Okay, with the trial thing, let's get this down straight off.
Sometimes there is a trial, because there's a Ministry of Magic shit.
Yes.
And I'm fairly sure there is trials there.
Oh, yeah, they send...
Yeah, yeah, yeah.
But sometimes...
No trials.
Hagrid just gets sent on a whim.
They're like, hey, we think you may be killing kids off to Azkaban.
Was there a trial just off screen, off page?
We just didn't see it?
No, they're pretty much like, straight to Azkaban with you.
He's like, damn it, Azkaban, I hate Azkaban.
Is Azkaban, is that like, I'm just trying to think in terms of real prisons,
is that like maximum security and there's like a minimum security?
It's more than, well, I was going to say it's like maximum security,
but it has very terrible security.
It's easy to break out of.
Yeah, but Azkaban exists on, it's like a rock in the middle of the sea.
Yep.
They chucked Azkaban on it.
That'd be really hard to escape from if you weren't a wizard.
Yes.
True.
You see, it's a wizard prison.
It's like Alcatraz, but with Dementors.
Yeah, okay.
But you're forgetting that what we're locking up here are like wizards.
And we're not just talking like run-of-the-mill Harry Potter piece of shit wizards.
These are like... The boy who lived.
Yeah.
These are like
your fuck-off, brutal...
These are the serial killers of the wizard world.
They're the grown-up Slytherins.
Yeah.
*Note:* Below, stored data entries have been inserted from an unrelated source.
DFT results

At the DFT (PBEsol) level, orthorhombic In4P3Bi [Amm2, orthorhombic] (remark: without LO-TO splitting) shows a highest-frequency Γ mode without LO–TO splitting of 300 1/cm.
At the DFT (PBEsol) level, monoclinic Au2ZnSnSeTe3 [Cm, monoclinic] (remark: without LO-TO splitting) shows a highest-frequency Γ mode without LO–TO splitting of 191 1/cm.
According to DFT (PBEsol), rhombohedral MgCdS2 [R3m, rhombohedral] (under uniaxial strain of +0.5% in the [0001] direction) (remark: without LO-TO splitting) has a highest-frequency Γ mode without LO–TO splitting of 333 1/cm.
According to DFT (PBEsol), Zr3TiN2 [Amm2] (remark: without LO-TO splitting) has a highest-frequency Γ mode without LO–TO splitting of 567 1/cm.
At the r2SCAN meta-GGA level, YAgOSe [R-3m] (remark: without LO-TO splitting) shows a highest-frequency Γ mode without LO–TO splitting of 487 1/cm.
According to DFT (PBEsol), orthorhombic Nb3WCN2 [Imm2, orthorhombic] (remark: without LO-TO splitting) has a highest-frequency Γ mode without LO–TO splitting of 683 1/cm.
At the DFT (PBEsol) level, hexagonal YNi3Cu2 [P6/mmm, hexagonal] ((0001) in-plane biaxial strain of +1.5%) (remark: without LO-TO splitting) shows a highest-frequency Γ mode without LO–TO splitting of 320 1/cm.
According to DFT (PBEsol), trigonal MgZn5Se4Te2 [P3m1, trigonal] (remark: without LO-TO splitting) has a highest-frequency Γ mode without LO–TO splitting of 289 1/cm.
At the r2SCAN meta-GGA level, cubic antiperovskite Ca3GeO [Pm-3m] (+1.5% uniaxial strain along [001]) (remark: without LO-TO splitting) shows a highest-frequency Γ mode without LO–TO splitting of 351 1/cm.
At the DFT (PBEsol) level, cubic Zn2Si [Fm-3m, cubic] (remark: without LO-TO splitting) shows a highest-frequency Γ mode without LO–TO splitting of 253 1/cm.
At the DFT (PBEsol) level, hexagonal Sc2MoB6 [P6/mmm, hexagonal] (remark: without LO-TO splitting) shows a highest-frequency Γ mode without LO–TO splitting of 869 1/cm.
Experiment gives MgTe (phase not stated) a zone-centre TO phonon of 235 cm⁻¹ (300 K, Raman spectroscopy). At the DFT (PBEsol) level, B3 magnesium telluride (remark: without LO-TO splitting) shows a highest-frequency Γ mode without LO–TO splitting of 240 1/cm.
According to SG4, tetragonal InO (indium monoxide) [I4/mmm, tetragonal] (remark: without LO-TO splitting) has a highest-frequency Γ mode without LO–TO splitting of 513 1/cm.
According to PET-OMAD-S+D3(BJ) (machine-learned potential), orthorhombic HgMgSe2 [Pmc21, orthorhombic] ((001)-plane biaxial strain: +3.6%, cell clamped out of plane) (remark: without LO-TO splitting) has a highest-frequency Γ mode without LO–TO splitting of 258 1/cm.
At the DFT (PBEsol) level, tetragonal CaPdZn6 [P4/mmm, tetragonal] (remark: without LO-TO splitting) shows a highest-frequency Γ mode without LO–TO splitting of 221 1/cm.
According to r2SCAN meta-GGA, BaRh2Sn [R-3m] (remark: without LO-TO splitting) has a highest-frequency Γ mode without LO–TO splitting of 210 1/cm.
At the PET-MAD-S 1.6 (machine-learned potential) level, MoRu5Al4 [P4/mmm] (remark: without LO-TO splitting) shows a highest-frequency Γ mode without LO–TO splitting of 369 1/cm.
According to DFT (PBEsol), monoclinic Ag2ZnSiSSe3 [Cm, monoclinic] (remark: without LO-TO splitting) has a highest-frequency Γ mode without LO–TO splitting of 457 1/cm.
At the HSE06 hybrid DFT level, rhombohedral Cd3SnS3Te [R3m, rhombohedral] (remark: without LO-TO splitting) shows a highest-frequency Γ mode without LO–TO splitting of 263 1/cm.
According to DFT (PBEsol), V2ZnN [R-3m] (remark: without LO-TO splitting) has a highest-frequency Γ mode without LO–TO splitting of 668 1/cm.
At the PET-OMAD-S (machine-learned potential) level, InGeTe2 [R-3m] (+3% biaxial strain in the (0001) plane) (remark: without LO-TO splitting) shows a highest-frequency Γ mode without LO–TO splitting of 139 1/cm.
According to MACE-MPA-0 (machine-learned potential), rhombohedral LaPtCuGa [R3m, rhombohedral] (remark: without LO-TO splitting) has a highest-frequency Γ mode without LO–TO splitting of 186 1/cm.
According to HSE06 hybrid DFT, TaMoN [P4/nmm] (remark: without LO-TO splitting) has a highest-frequency Γ mode without LO–TO splitting of 618 1/cm.
At the DFT (PBEsol) level, orthorhombic SnGeO4 [Pmmm, orthorhombic] (under uniaxial strain of +3% in the [100] direction) (remark: without LO-TO splitting) shows a highest-frequency Γ mode without LO–TO splitting of 826 1/cm.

Calculated properties

According to PBE+D2, VAsH (P3m1, trigonal) (fixed VAsF cell) has a D(E) averaged from about 0.2 eV below to about 0.2 eV above EF of 0.452 states/eV per atom.
According to r²SCAN, TaV2NbSi4 (Pmmm) has a D(E) averaged from about 0.2 eV below to about 0.2 eV above EF of 0.585 states/eV per atom.
According to GGA-PBE, Ti3Ni5 (Im-3m, cubic) has a D(E) averaged from about 0.2 eV below to about 0.2 eV above EF of 1.161 states/eV per atom.
According to WC, rock-salt TiN (Fm-3m) (-3.6% uniaxial strain along [111]) has a D(E) averaged from about 0.2 eV below to about 0.2 eV above EF of 0.412 states/eV per atom and a mean Fermi velocity ⟨vF⟩ of 7.079 10⁵ m/s.
According to revPBE, layered perovskite Sr2MoO4 (I4/mmm) has a D(E) averaged from about 0.2 eV below to about 0.2 eV above EF of 0.364 states/eV per atom.
At the LDA level, rock-salt gallium phosphide (Fm-3m, cubic) shows a D(E) averaged from about 0.2 eV below to about 0.2 eV above EF of 0.518 states/eV per atom, a mean Fermi velocity ⟨vF⟩ of 8.856 10⁵ m/s and a relative energy vs. the wurtzite polymorph of 348.3 meV per atom.
According to GGA-PBE, MoAg (Cmmm, orthorhombic) (uniaxial [001] strain of -1%) has a D(E) averaged from about 0.2 eV below to about 0.2 eV above EF of 0.714 states/eV per atom and a mean Fermi velocity ⟨vF⟩ of 5.624 10⁵ m/s.
At the GGA-PBE level, BaC2 (P6/mmm) shows a D(E) averaged from about 0.2 eV below to about 0.2 eV above EF of 0.256 states/eV per atom and a mean Fermi velocity ⟨vF⟩ of 7.948 10⁵ m/s.
At the LDA (VWN) level, MoTaSe4 (P-6m2, hexagonal) shows a D(E) averaged from about 0.2 eV below to about 0.2 eV above EF of 0.451 states/eV per atom.
At the GGA-PBE level, NbSiC2 (R3m) shows a D(E) averaged from about 0.2 eV below to about 0.2 eV above EF of 0.470 states/eV per atom and a mean Fermi velocity ⟨vF⟩ of 3.297 10⁵ m/s.
At the GGA-PBE level, IrCu (Cmmm, orthorhombic) shows a D(E) averaged from about 0.2 eV below to about 0.2 eV above EF of 1.054 states/eV per atom and a mean Fermi velocity ⟨vF⟩ of 3.902 10⁵ m/s.
According to revPBE, L21 AuCuZn2 has a D(E) averaged from about 0.2 eV below to about 0.2 eV above EF of 0.242 states/eV per atom and a mean Fermi velocity ⟨vF⟩ of 13.90 10⁵ m/s.
At the LDA level, SbGaNAs (R3m) shows a D(E) averaged from about 0.2 eV below to about 0.2 eV above EF of 0.407 states/eV per atom and a mean Fermi velocity ⟨vF⟩ of 6.083 10⁵ m/s.
At the r²SCAN level, Li2CuN (P3m1, trigonal) (uniaxial [11-20] strain of +4.5%) shows a D(E) averaged from about 0.2 eV below to about 0.2 eV above EF of 0.077 states/eV per atom.
According to GGA-PBE, Rh3AgB4 (Pmm2, orthorhombic) (uniaxial [001] strain of +0.5%) has a D(E) averaged from about 0.2 eV below to about 0.2 eV above EF of 0.616 states/eV per atom.
According to WC, LaAu2 (P6/mmm) has a D(E) averaged from about 0.2 eV below to about 0.2 eV above EF of 0.799 states/eV per atom and a mean Fermi velocity ⟨vF⟩ of 4.581 10⁵ m/s.
At the BLYP level, SrHf7 (Pmm2, orthorhombic) shows a D(E) averaged from about 0.2 eV below to about 0.2 eV above EF of 0.948 states/eV per atom.
At the r²SCAN level, BiO2 (P42/mnm) (at 8 GPa) shows a D(E) averaged from about 0.2 eV below to about 0.2 eV above EF of 0.334 states/eV per atom.
According to r²SCAN, ordered Zr0.5Ti0.5MoSi2 (Pmm2, orthorhombic) (uniaxial [001] strain of -2%) has a D(E) averaged from about 0.2 eV below to about 0.2 eV above EF of 0.510 states/eV per atom and a uniaxial stress (tension positive) of -2.554 GPa.
At the GGA-PBE level, ordered NiGe0.5Si0.5 (P2_1/m, monoclinic) shows a D(E) averaged from about 0.2 eV below to about 0.2 eV above EF of 0.289 states/eV per atom.
According to PBE+D3(BJ), epsilon-Cu3Sn (Pmmn, orthorhombic) (uniaxial [001] strain of -1%) has a D(E) averaged from about 0.2 eV below to about 0.2 eV above EF of 0.265 states/eV per atom.
According to GGA-PBEsol, Ni2CuIn3 (Cmmm, orthorhombic) has a D(E) averaged from about 0.2 eV below to about 0.2 eV above EF of 0.429 states/eV per atom.
According to LAK, niobium has a D(E) averaged from about 0.2 eV below to about 0.2 eV above EF of 1.527 states/eV per atom, a mean Fermi velocity ⟨vF⟩ of 5.427 10⁵ m/s, a VRH shear modulus G of 24.38 GPa, a VRH Young's modulus of 69.65 GPa, a C11 of 221.5 GPa and a C12 of 132.4 GPa. As measured, Nb (Im-3m) has a shear modulus of 37.2 GPa (293 K), a Young's modulus of 104.9 GPa (bcc), a C11 of 252.7 GPa (bcc, single crystal) and a C12 of 139 GPa (bcc, single crystal).
At the r²SCAN level, Hf2VPtSi4 (Pm, monoclinic) (uniaxial [100] strain of +2%) shows a D(E) averaged from about 0.2 eV below to about 0.2 eV above EF of 0.463 states/eV per atom, a strain energy Es of 2.637 meV per atom and a uniaxial stress (tension positive) of 2.598 GPa.
According to GGA-PBE, HgMnSe2 (P3m1) has a D(E) averaged from about 0.2 eV below to about 0.2 eV above EF of 0.032 states/eV per atom, a degree of spin polarisation around EF of 44.97 % and a largest local magnetic moment (spin contribution) of 4.299 μB.
At the GGA-PBEsol level, LiGa3 (Pm-3m) (on the lattice of LiAl3) shows a D(E) averaged from about 0.2 eV below to about 0.2 eV above EF of 0.341 states/eV per atom.
According to r²SCAN, ordered Ta0.5Nb0.5W2 (F-43m, cubic) has a D(E) averaged from about 0.2 eV below to about 0.2 eV above EF of 0.883 states/eV per atom.
At the r2SCAN+rVV10 level, YCd3 (Fm-3m, cubic) shows a D(E) averaged from about 0.2 eV below to about 0.2 eV above EF of 0.306 states/eV per atom and a mean Fermi velocity ⟨vF⟩ of 9.006 10⁵ m/s.
According to GGA-PBEsol, Nb3Au (Pm-3n) has a D(E) averaged from about 0.2 eV below to about 0.2 eV above EF of 1.384 states/eV per atom.
According to GGA-PBEsol, PdPtNi2Si4 (Pm) (+4.5% uniaxial strain along [010], other dimensions held) has a D(E) averaged from about 0.2 eV below to about 0.2 eV above EF of 0.260 states/eV per atom, a strain energy Es of 18.16 meV per atom and a uniaxial stress (tension positive) of 9.466 GPa.
According to GGA-PBEsol, YNi2Si2 (I4/mmm) (+2.25% biaxial strain in the (001) plane) has a D(E) averaged from about 0.2 eV below to about 0.2 eV above EF of 0.564 states/eV per atom, a strain energy Es of 10.06 meV per atom and a direction-averaged in-plane stress σip (positive for tension) of 4.785 GPa.
According to r²SCAN, Zr2CSi (Pmc21) has a D(E) averaged from about 0.2 eV below to about 0.2 eV above EF of 0.227 states/eV per atom.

All I'm saying is that
with wizards of that caliber,
you need a pretty brutal place to keep them.
Better... Where are you?
Okay, say Azkaban off the table,
and I'm a wizard and I've killed thousands,
literally thousands.
I'm one of the most powerful wizards it's ever been.
All right.
Where are you putting me?
Literally in the ocean.
So we've captured you, yeah?
So you're drowning me?
Yeah, you caught me.
I'm in chains.
I'm in wizard chains.
So I've broken your wand.
That's the noise I make.
Okay, so I'm grabbing your wand and breaking that.
Okay.
Damn.
Wands are very easy to break.
Rats.
Yeah, they really are.
Alder wand, most powerful wand in all of the world.
Snap, throw in a lake.
Do you have wizarding powers without a wand?
Yes, yes.
Some wizards can.
I'm that powerful that I can.
Okay, I'm going to...
Oh, I'm out of chains.
Wizarding myself out of the chains.
Well, no, no, no, that's different.
Because you're taking you to Azkaban.
House elves are more powerful than wizards, right?
Correct.
That is a thing, yeah?
I'm nodding at you, Lucia, because yes, and you look sceptical.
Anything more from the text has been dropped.